Ex: All people bridging SenSchumer and SpeakerPelosi
[94]:
g_shumer_pelosi_bridges = g2.chain([
n({'title': 'SenSchumer'}),
e_undirected(),
n(),
e_undirected(),
n({'title': 'SpeakerPelosi'})
])
print(len(g_shumer_pelosi_bridges._nodes), 'senators')
g_shumer_pelosi_bridges._edges.sort_values(by='weight').head(5)
66 senators
[94]:
from | to | weight | weight2 | |
---|---|---|---|---|
86 | RepJayapal | SpeakerPelosi | 0.000871 | 0.000871 |
47 | SenSchumer | RepMeijer | 0.001546 | 0.001546 |
23 | SenSchumer | RepBuddyCarter | 0.001546 | 0.001546 |
24 | SenSchumer | RepJudyChu | 0.001546 | 0.001546 |
26 | SenSchumer | repcleaver | 0.001546 | 0.001546 |
[92]:
g_shumer_pelosi_bridges.plot()
[92]:
5. Advanced filter predicates#
We can use a variety of predicates for filtering nodes and edges beyond attribute value equality.
Common tasks include comparing attributes using: * Set inclusion: is_in([...])
* Numeric comparisons: gt(...)
, lt(...)
, ge(...)
, le(...)
* String comparison: startswith(...)
, endswith(...)
, contains(...)
* Regular expression matching: matches(...)
* Duplicate checking: duplicated()
Graph where nodes are in the top 20 pagerank:
[134]:
top_20_pr = g2._nodes.pagerank.sort_values(ascending=False, ignore_index=True)[19]
top_20_pr
[134]:
0.005888600097034367
[128]:
g_high_pr = g2.chain([
n({'pagerank': ge(top_20_pr)}),
e_undirected(),
n({'pagerank': ge(top_20_pr)}),
])
len(g_high_pr._nodes)
[128]:
20
[129]:
g_high_pr.plot()
[129]:
Graph where the name includes Leader
[136]:
g_leaders = g2.hop(
source_node_match={'title': contains('Leader')},
destination_node_match = {'title': contains('Leader')}
)
print(len(g_leaders._nodes), 'leaders')
g_leaders.plot()
2 leaders
[136]:
Graph of leaders and senators
[139]:
g_leaders_and_senators = g2.hop(
source_node_match={'title': match_re(r'Sen|Leader')},
destination_node_match = {'title': match_re(r'Sen|Leader')}
)
print(len(g_leaders_and_senators._nodes), 'leaders and senators')
g_leaders_and_senators.plot()
67 leaders and senators
[139]:
6. Result labeling#
It can be useful to name node and edges within the path query for downstream reasoning:
[156]:
g_bridges2 = g2.chain([
n({'title': 'SenSchumer'}),
e_undirected(name='from_schumer'),
n(name='found_bridge'),
e_undirected(name='from_pelosi'),
n({'title': 'SpeakerPelosi'})
])
print(len(g_bridges2._nodes), 'senators in full graph')
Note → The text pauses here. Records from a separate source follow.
Formula; Symmetry; System; Theory; Remark; Result
CaZrO3(010) on an AuSn4(001) substrate; -; -; ML-r2SCAN+rVV10; this method failed a lab check; interfacial work of separation 0.85 J/m^2
Ca7B2; R-3; (21-31) surface; ML-r²SCAN; -; surface energy γ 0.52 J/m^2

ML-r²SCAN predicts that Ca8Y8Ag9Sn3 in I-4m2 has a transverse elastic wave velocity vt of 2.12 km s⁻¹.

ML-r2SCAN+SOC predicts that BaMn2O4 in P21/m has a spin-splitting parameter α of the valence band of 0.0000 eV Å.

ML-r²SCAN gives LiCa(CO3)(OH) in Pmn21 an electron polaron binding energy of 211 meV.

ML-r²SCAN gives YMn6Eu6 in Immm a transport spin polarization of -2 %.

ML-r²SCAN predicts that Ti4PdGeN2 in P-6m2 has a longitudinal sound velocity vL of 6.95 km s⁻¹.

ML-r²SCAN predicts that K2SiTe3O12 in R-3m has a predicted Eg^dir (with SOC) of 2.08 eV.

ML-HSE gives a Te-on-Tc antisite defect (Te_Tc) in TcTe2 (technetium ditelluride) in P63/mmc (remark: further charges may be stable) a trap depth Ec − Et (0/1−) of 0.35 eV.

ML-r²SCAN gives Ti2Ir5Ni3B2 in P6mm an electronic density of states at the Fermi level N(EF) of 0.457 per eV per atom.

named = g_bridges2._nodes[ g_bridges2._nodes.found_bridge ]
print(len(named), 'bridging senators')
edges = g_bridges2._edges
print(len(edges[edges.from_schumer]), 'relns from_schumer', len(edges[edges.from_pelosi]), 'relns from_pelosi')
g_bridges2.encode_point_color(
'found_bridge',
as_categorical=True,
categorical_mapping={
True: 'orange',
False: 'silver'
}
).plot()
66 senators in full graph
64 bridging senators
75 relns from_schumer 83 relns from_pelosi
[156]:
[ ]: